Despite the tireless efforts of emergency managers, the best possible planning, the highest level of preparedness, an individual, household, community or city is never totally ready when a large earthquake strikes.
The apparent randomness of an earthquake and the vast, almost inconceivable, length of geological time mean quakes are rarely uppermost in the mind. The probability of one happening right now, as you read this, is very small indeed.
But, as history and the experiences of other New Zealanders tell us, they do occur, they do cause a lot of damage and, in the worst instances, they kill people and leave populations stressed, anxious and coping with much physical and mental trauma.
It could be in the middle of the night, or a wet Tuesday afternoon, or just as you are dropping the children at school, or in the middle of Christmas dinner. Any time you are not expecting it.
New Zealand’s location on the Pacific “ring of fire” ensures we have an active and fiery geology.
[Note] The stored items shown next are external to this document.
First-principles data

PET-OMat-S (machine-learned potential) run on SnB2TiS6 in R-3, No. 148, (0001) in-plane biaxial strain of +0.5% finished: volume = 20.4 Å³ per atom
DFT (r2SCAN) run on Ba2TlTaO6 in Fm-3m, +1.6% uniaxial strain along [001] finished: volume = 15.1 Å³ per atom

crystal & space group & system & theory & remark & ΔHf [eV per atom] & lab value \\
\hline
Pb₃SSe₂ & Immm & - & r²SCAN & - & -0.68 & - \\
CuPt-ordered InGaP2 & R3m & - & PET-OMat-S (machine-learned potential) & - & -0.29 & - \\
Bi₃Y₂LuO₉ & P31m & - & SevenNet-0 (machine-learned potential) & - & -2.36 & - \\
pyrite-type ZnSe2 & Pa-3 & - & PBE & - & -0.33 & - \\
MoRu₂IrO₈ & Pm & - & r²SCAN & - & -1.39 & - \\
Sn₃S₂Se₄ & C2/m & sheet, layer count 1 & PET-OMat-S+D3(BJ) (machine-learned potential) & - & -0.34 & - \\
NbWS4 & Pmma & - & SevenNet-0 (machine-learned potential) & doubtful: it includes the strain energy of another functional's geometry & -0.91 & - \\
HfZrW₃Ti₃Si₈ & Pmm2 & - & PBE & - & -0.31 & - \\
Sc3In2N5 & Immm & - & PBE & - & -0.99 & - \\
In₃GaSe₂S₂ & P3m1 & - & PBEsol+D3(BJ) & doubtful: it includes the strain energy of another functional's geometry & -0.49 & - \\
KFeCl₃ & Pnma & - & LDA & doubtful: it includes the strain energy of another functional's geometry & -1.46 & - \\
ordered Ge₀.₈Si₀.₂ & Imm2 & - & PET-MAD-S 1.6 (machine-learned potential) & - & 0.00 & - \\
Ti₄Ni₄SnGeSi₂ & Pm & - & r²SCAN & doubtful: it includes the strain energy of another functional's geometry & -0.67 & - \\
HfNbCN & P3m1 & - & SevenNet-l3i5 (machine-learned potential) & - & -1.11 & - \\
PdNiSi₂ & Pmn2₁ & - & PBEsol & - & -0.56 & - \\
Mg₅Zn₂O₇ & C2/m & - & MACE-MPA-0 (machine-learned potential) & - & -2.44 & - \\
LaNiBN & P4/nmm & - & r²SCAN & doubtful: it includes the strain energy of another functional's geometry & -1.07 & - \\
In₂Ga₂P₃Bi & Cm & - & r²SCAN & doubtful: it includes the strain energy of another functional's geometry & -0.25 & - \\
Si₅C₇ & Cm & - & LDA & doubtful: it includes the strain energy of another functional's geometry & 0.42 & - \\
alpha-HGaO2 & Pnma & - & PBE & doubtful: it includes the strain energy of another functional's geometry & -1.52 & formation enthalpy = -705.1 kJ/mol (powder, from solubility measurements and heat-capacity entropy) \\
PdAu & P-6m2 & - & optB88-vdW & doubtful: it includes the strain energy of another functional's geometry & -0.03 & - \\
AlInB6N4P4 & Pm & - & revTPSS & doubtful: it includes the strain energy of another functional's geometry & -0.06 & - \\
Ga2Al3Sb5 & Cm & - & PET-OMat-S (machine-learned potential) & - & -0.14 & - \\
VMoC₂ & R3̄m & - & vdW-DF-cx & doubtful: it includes the strain energy of another functional's geometry & -0.30 & - \\
Na3AsS2Se2 & P21 & - & revTPSS & doubtful: it includes the strain energy of another functional's geometry & -0.79 & - \\
ScPdZnAl & F4̄3m & - & PBE & - & -0.66 & - \\
Al₂InNP₂ & Pm & - & r²SCAN & - & -0.59 & - \\
SnGeO4 & C2 & - & revPBE & - & -1.35 & - \\
Y2Sc3InN6 & Pm & - & PBE & - & -1.36 & - \\
monoclinic HfO2 & P21/c & - & r2SCAN+D3(BJ) & - & -3.84 & formation enthalpy = -1140 kJ/mol, or -3.93 eV/atom (monoclinic, 298 K) \\
FeB-type titanium monoboride & - & - & PBE & doubtful: it includes the strain energy of another functional's geometry & -0.83 & formation enthalpy = -160 kJ/mol, or -0.829 eV/atom (298 K) \\
MgCd2Ag3 & P-3m1 & - & optB88-vdW & doubtful: it includes the strain energy of another functional's geometry & -0.15 & - \\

Most in the South appreciate that earthquakes are a risk around the country, but, as Dunedin sits in what has been a relatively quiet corner of the South Island for seismic events in recent centuries, some southerners believe a major shake here is unlikely in their lifetimes.
In recent years, scientists and council and civil defence experts have done a lot to inform Otago folk of the dangers of a large earthquake from the Alpine Fault — the more than 650km-long split in the Earth’s crust visible from space, which runs down the western side of the Southern Alps from Marlborough to Milford Sound.
A significant rupture on this boundary between the Pacific and Australian plates is likely to generate a powerful earthquake of between magnitude 8.0 and 8.2. This will potentially be disastrous for parts of the West Coast and also cause a huge amount of damage in western Otago, particularly in Queenstown and Wanaka.
Scientists believe it is possible this great quake will occur sometime in the next 30 to 50 years. Quite how it will affect Dunedin is uncertain — the city’s distance from the Alpine Fault and the quake’s epicentre may spare Dunedin from the worst of the violent shaking, although several minutes of rolling motion could destabilise hill slopes and generate liquefaction in the ground under parts of the city.
While efforts to make more people aware of the dangers of the slumbering Alpine Fault are to be applauded, that geological feature may not actually pose the biggest seismic threat to Dunedin in the coming decades or centuries.
Science now tells us there are several faults, considered active or potentially active, within 50km of Dunedin, some coming as close as 5km from the central city.
Three of these — the Akatore, Titri and Hyde faults — could generate quakes in excess of magnitude 7.0. A new find, the Kaikorai Fault in the valley of the same name, might also be active and could cause a quake in the high magnitude 6 range.
We saw what happened in Christchurch in the 2010 and 2011 earthquakes, and Dunedin could well one day go through a similarly awful experience.
So much of the city’s reputation and economy is based on tourism and heritage, and what might a major local earthquake mean for that?